Working with a Relational Database

What is a database schema? A schema is just how the database is organised. Many relational databases, such as our LEGO data, is split into individual tables. We have separate tables for the colours, the sets and the thems. With a relational database, the tables are linked to each other through their keys.

Understand the theme.csv file

The themes.csv file has the actual theme names. How is this table linked to the others tables? Well, the sets .csv has theme_ids which match the id column in the themes.csv.

This means that the theme_id is the foreign key inside the sets.csv. Many different sets can be part of the same theme. But inside the themes.csv, each theme_id, which is just called id is unique. This uniqueness makes the id column the primary key inside the themes.csv. To see this in action, explore the themes.csv.


Challenge

How is the themes.csv structured?

Search for the name 'Star Wars'. How many ids correspond to the 'Star Wars' name in the themes.csv?

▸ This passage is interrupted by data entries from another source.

First-principles data

Q: What does r²SCAN give for Baᵢ (q = 0) in barium silicide BaSi₂ in P6/mmm (supercell size: 36 atoms, chemical potential limit: Ba-rich)?
A: The defect formation enthalpy ΔH_f is 3.23 eV.

Q: What does GGA-PBEsol give for the (1 1 0) surface of intermetallic MgScZr₂ in Pmm2 (d_slab = 5.1 Å)?
A: The calculated VBM–CBM gap is 0.00 eV.

Task: estimate the DFT-LDA result for H(O) in stishovite (O₂Si) (doped with 25% hydrogen).
Answer: calculated widest DOS gap near the Fermi level E_F 2.566 eV and calculated electronic gap between occupied and empty levels 0.000 eV
Measurements on undoped O2Si (P42/mnm) find an optical gap of 8.75 eV (single crystal, 290 K, optical absorption threshold).

Task: estimate the HSE result for Bi(Pd) (q = 0) in intermetallic La₂Pd₂Bi in P4/mbm (30-atom host supercell).
Answer: near-Fermi-level density of states (DOS, window half-width ≈ 0.4 eV) 0.457 states/eV per atom

Task: estimate the r²SCAN result for intermetallic Mg₄Au₅Al in P4/mmm.
Answer: calculated VBM–CBM gap 0.00 eV

Task: estimate the HISS result for monoclinic BaIrO₃ in C2/m.
Answer: largest local spin magnetic moment μ_spin 0.706 Bohr magnetons

Task: estimate the GGA-PBEsol result for the (100) surface of Ag2CuInSe4 in I-42m (14.2 Å film).
Answer: near-Fermi-level density of states (DOS, window half-width ≈ 0.2 eV) 0.471 states/eV per atom

Q: What does N12 give for the (1 1 0) surface of intermetallic YPdNiIn in F4̄3m (d_slab = 4.6 Å)?
A: The near-Fermi-level density of states (DOS, window half-width ≈ 0.2 eV) is 0.531 states/eV per atom.

Task: estimate the HSE result for the magnesium oxide MgO in P6₃mc.
Answer: atomic volume 11.9 Å^3/atom
Experiment gives MgO (Fm-3m) a volume of 9.34 Å³/atom (296 K, diffraction).

Q: What does TASK give for AsGa₆P₅ in R3?
A: The lowest photon energy hν with α ≥ 10 μm⁻¹ is 3.458 eV, the reflectance at 589 nm is 25.89 %, the index of refraction at 589 nm is 3.072, the absorption index k at 589 nm is 0.001, the index of refraction at 193 nm is 2.232 and the absorption index k at 193 nm is 3.022.

Task: estimate the GGA-PBEsol result for the (0 1 0) surface of HO₂Tb in P2₁/m (d_slab = 3.6 Å).
Answer: ionization potential 2.45 eV

Q: What does r²SCAN give for the magnesium lanthanum nickel germanide MgLa₂Ni₄Ge₃ in P4̄m2?
A: The a is 4.180 Å and the unit-cell edge length c is 9.972 Å.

Use the ids you just found and look for the corresponding sets in the sets.csv (Hint: you'll need to look for matches in the theme_id column).


.

..

...

...

..

.


Solution: Exploring the themes.csv

Looking at the first 5 rows, we see the column names. Each value in the id column is unique (this is the primary key for the themes table). The theme names are not unique. If we search for the name "Star Wars", we see that 4 different ids correspond to that name.

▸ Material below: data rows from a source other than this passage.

| compound | space group | functional | result |
|---|---|---|---|
| VMg4PAs6 | Cm | r²SCAN | mass density 3.520 g cm⁻³; mean nearest-neighbor separation 2.401 angstrom; cell parameter a 7.165 angstrom; unit-cell edge length b 12.29 angstrom; unit-cell parameter c 6.735 angstrom; conventional unit cell angle β 90.74 degrees |
| ordered Sc0.4In0.6N | Imm2 | r²SCAN | mass density 5.544 g cm⁻³; mean nearest-neighbor separation 2.122 angstrom; cell parameter a 3.508 angstrom; unit-cell edge length b 17.41 angstrom; unit-cell parameter c 4.948 angstrom; average distance from the In site to its 4 nearest neighbors 2.166 angstrom |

As_{Se} (next to 6 Sn) in Sn2SrSe3 [P-3m1] (1 in 12) was studied in MACE-MPA-0 (machine-learned potential), where its substitution energy equals 1.1 eV.

Within optB88-vdW, Ru_{Li}^{×} in RuSr2LiO6 [Fm-3m] (40-atom cell) is found to have a density of states within about 0.4 eV of the Fermi energy of 0.586 states/eV per atom.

Why would Star Wars have so many different themes? We can check which products corresponded to those themes in the sets.csv:

Star Wars is a really long-running franchise. Theme number 18 was running from 2000 to 2002 and seems to be comprised of several of the show's characters. What about, say theme 209?

Here we see that all of the Star Wars Advent Calendars share the same theme_id. That makes sense.